§ WHAT THIS TASK INVOLVES
According to the text about the cartoonist König, which prize did he win in Erlangen in 1992?

§ SELECTED EXCERPT
● ● ● ● ● ● ●
In addition to his commercial popularity, throughout the early 1990s König won several of Europe's major cartooning prizes: in 1990 he was awarded 'Best German-Language Cartoonist' at the International Comics Salon at Grenoble; in 1992, he won the Max und Moritz Prize for best German-language comics artist in Erlangen; and in that same year, he was voted 'Best International Cartoonist' at the Barcelona Salon. At about the same time, he won an important battle against censorship when, in Bavaria, a high court refused to prosecute one of his more provocative works, Dicke Dödel I: Bullenklöten! (Thick Willies I: Bull's Balls!; 1987), officially declaring it '"art" in the sense of the German Basic Law.' At forty-seven, König is now one of the grand old men of German comics, and when a volume of cartoons based on Wilhelm Busch's work recently appeared on the hundredth anniversary of the pioneer's death, König was naturally the lead and cover artist; in addition to other artists of König's generation, however, no less than three manga artists, the team called 'DuO' and Anike Hage, were also represented. This volume thus bridges the apparent gap between König's work and German manga. Thanks to Ralf König, there is nothing especially shocking or alternative about the idea of 'gay comics' in Germany, and this constructs a rather different cultural context from the comics scene in North America, for example.
● ● ● ● ● ● ●
§ DATA BLOCK
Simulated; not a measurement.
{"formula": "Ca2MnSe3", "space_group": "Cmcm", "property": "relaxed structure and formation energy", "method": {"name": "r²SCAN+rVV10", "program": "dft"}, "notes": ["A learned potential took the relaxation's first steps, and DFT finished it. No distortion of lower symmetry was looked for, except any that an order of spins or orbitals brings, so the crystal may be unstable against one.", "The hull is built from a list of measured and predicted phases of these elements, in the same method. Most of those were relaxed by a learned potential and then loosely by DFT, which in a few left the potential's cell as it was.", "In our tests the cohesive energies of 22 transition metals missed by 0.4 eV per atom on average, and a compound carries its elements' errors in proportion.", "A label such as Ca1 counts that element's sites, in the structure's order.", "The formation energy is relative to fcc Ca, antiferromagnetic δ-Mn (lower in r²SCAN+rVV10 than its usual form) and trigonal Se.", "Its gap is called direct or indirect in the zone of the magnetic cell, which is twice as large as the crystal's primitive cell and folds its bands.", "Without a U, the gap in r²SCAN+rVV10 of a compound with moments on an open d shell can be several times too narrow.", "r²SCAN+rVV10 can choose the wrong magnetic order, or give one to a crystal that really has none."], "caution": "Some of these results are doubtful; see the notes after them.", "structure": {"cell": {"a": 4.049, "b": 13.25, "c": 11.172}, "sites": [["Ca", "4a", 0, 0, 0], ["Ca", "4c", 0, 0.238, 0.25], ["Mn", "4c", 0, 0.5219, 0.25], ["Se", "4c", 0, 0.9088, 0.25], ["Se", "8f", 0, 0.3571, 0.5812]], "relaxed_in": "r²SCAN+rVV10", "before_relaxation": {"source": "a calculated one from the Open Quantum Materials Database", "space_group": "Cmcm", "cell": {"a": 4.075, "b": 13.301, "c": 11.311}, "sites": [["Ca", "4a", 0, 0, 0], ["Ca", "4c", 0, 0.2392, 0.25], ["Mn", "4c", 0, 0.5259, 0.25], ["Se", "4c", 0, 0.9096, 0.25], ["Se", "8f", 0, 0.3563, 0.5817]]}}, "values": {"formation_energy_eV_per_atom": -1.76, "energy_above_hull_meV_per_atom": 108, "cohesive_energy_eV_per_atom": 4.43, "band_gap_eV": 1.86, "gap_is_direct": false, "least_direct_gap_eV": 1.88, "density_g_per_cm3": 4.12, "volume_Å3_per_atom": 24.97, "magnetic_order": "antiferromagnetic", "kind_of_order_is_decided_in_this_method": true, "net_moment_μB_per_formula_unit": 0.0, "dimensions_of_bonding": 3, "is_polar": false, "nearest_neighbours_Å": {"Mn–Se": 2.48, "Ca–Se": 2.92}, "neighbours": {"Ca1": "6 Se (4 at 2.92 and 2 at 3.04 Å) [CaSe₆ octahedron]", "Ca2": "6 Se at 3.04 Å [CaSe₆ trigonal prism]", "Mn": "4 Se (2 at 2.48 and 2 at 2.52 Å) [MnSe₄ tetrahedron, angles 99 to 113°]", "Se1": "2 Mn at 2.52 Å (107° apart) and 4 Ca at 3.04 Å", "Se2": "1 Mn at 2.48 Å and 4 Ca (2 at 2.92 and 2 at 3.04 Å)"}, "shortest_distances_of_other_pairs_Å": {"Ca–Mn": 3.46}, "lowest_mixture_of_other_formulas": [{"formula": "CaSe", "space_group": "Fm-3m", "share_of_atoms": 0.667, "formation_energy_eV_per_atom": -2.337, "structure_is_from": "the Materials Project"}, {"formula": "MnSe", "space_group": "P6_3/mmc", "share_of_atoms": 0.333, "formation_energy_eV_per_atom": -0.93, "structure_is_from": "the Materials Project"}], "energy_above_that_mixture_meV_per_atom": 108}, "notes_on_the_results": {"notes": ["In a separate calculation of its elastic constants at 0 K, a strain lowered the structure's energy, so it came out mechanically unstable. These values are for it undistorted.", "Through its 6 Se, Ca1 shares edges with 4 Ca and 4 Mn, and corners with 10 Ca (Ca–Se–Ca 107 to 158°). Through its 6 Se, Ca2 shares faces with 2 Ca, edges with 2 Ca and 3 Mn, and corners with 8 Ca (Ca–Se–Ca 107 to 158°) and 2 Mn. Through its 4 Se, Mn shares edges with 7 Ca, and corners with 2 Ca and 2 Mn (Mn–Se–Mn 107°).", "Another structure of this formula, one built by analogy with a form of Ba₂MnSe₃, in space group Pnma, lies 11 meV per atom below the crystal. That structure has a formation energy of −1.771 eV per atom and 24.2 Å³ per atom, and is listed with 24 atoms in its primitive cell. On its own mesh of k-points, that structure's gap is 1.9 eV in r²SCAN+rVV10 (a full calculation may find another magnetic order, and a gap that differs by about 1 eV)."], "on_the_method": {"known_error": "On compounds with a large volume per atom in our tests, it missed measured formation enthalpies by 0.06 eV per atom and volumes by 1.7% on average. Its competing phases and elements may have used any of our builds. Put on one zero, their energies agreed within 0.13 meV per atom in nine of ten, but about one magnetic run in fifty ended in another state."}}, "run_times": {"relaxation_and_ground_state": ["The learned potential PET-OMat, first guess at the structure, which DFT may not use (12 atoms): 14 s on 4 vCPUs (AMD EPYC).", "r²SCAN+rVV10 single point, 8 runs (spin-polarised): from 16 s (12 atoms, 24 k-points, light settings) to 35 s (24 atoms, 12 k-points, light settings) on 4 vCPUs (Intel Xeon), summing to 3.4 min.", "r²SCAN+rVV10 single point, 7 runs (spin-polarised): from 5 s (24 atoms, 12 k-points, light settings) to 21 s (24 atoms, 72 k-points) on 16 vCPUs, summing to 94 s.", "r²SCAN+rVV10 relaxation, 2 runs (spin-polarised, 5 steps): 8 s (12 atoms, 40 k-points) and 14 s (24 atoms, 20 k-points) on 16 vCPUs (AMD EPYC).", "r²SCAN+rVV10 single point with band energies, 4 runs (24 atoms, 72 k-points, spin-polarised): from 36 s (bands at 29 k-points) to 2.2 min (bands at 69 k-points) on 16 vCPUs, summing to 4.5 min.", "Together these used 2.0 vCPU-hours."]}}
● ● ● ● ● ● ●
§ FINISHED EXERCISE
The Max und Moritz Prize for best German-language comics artist.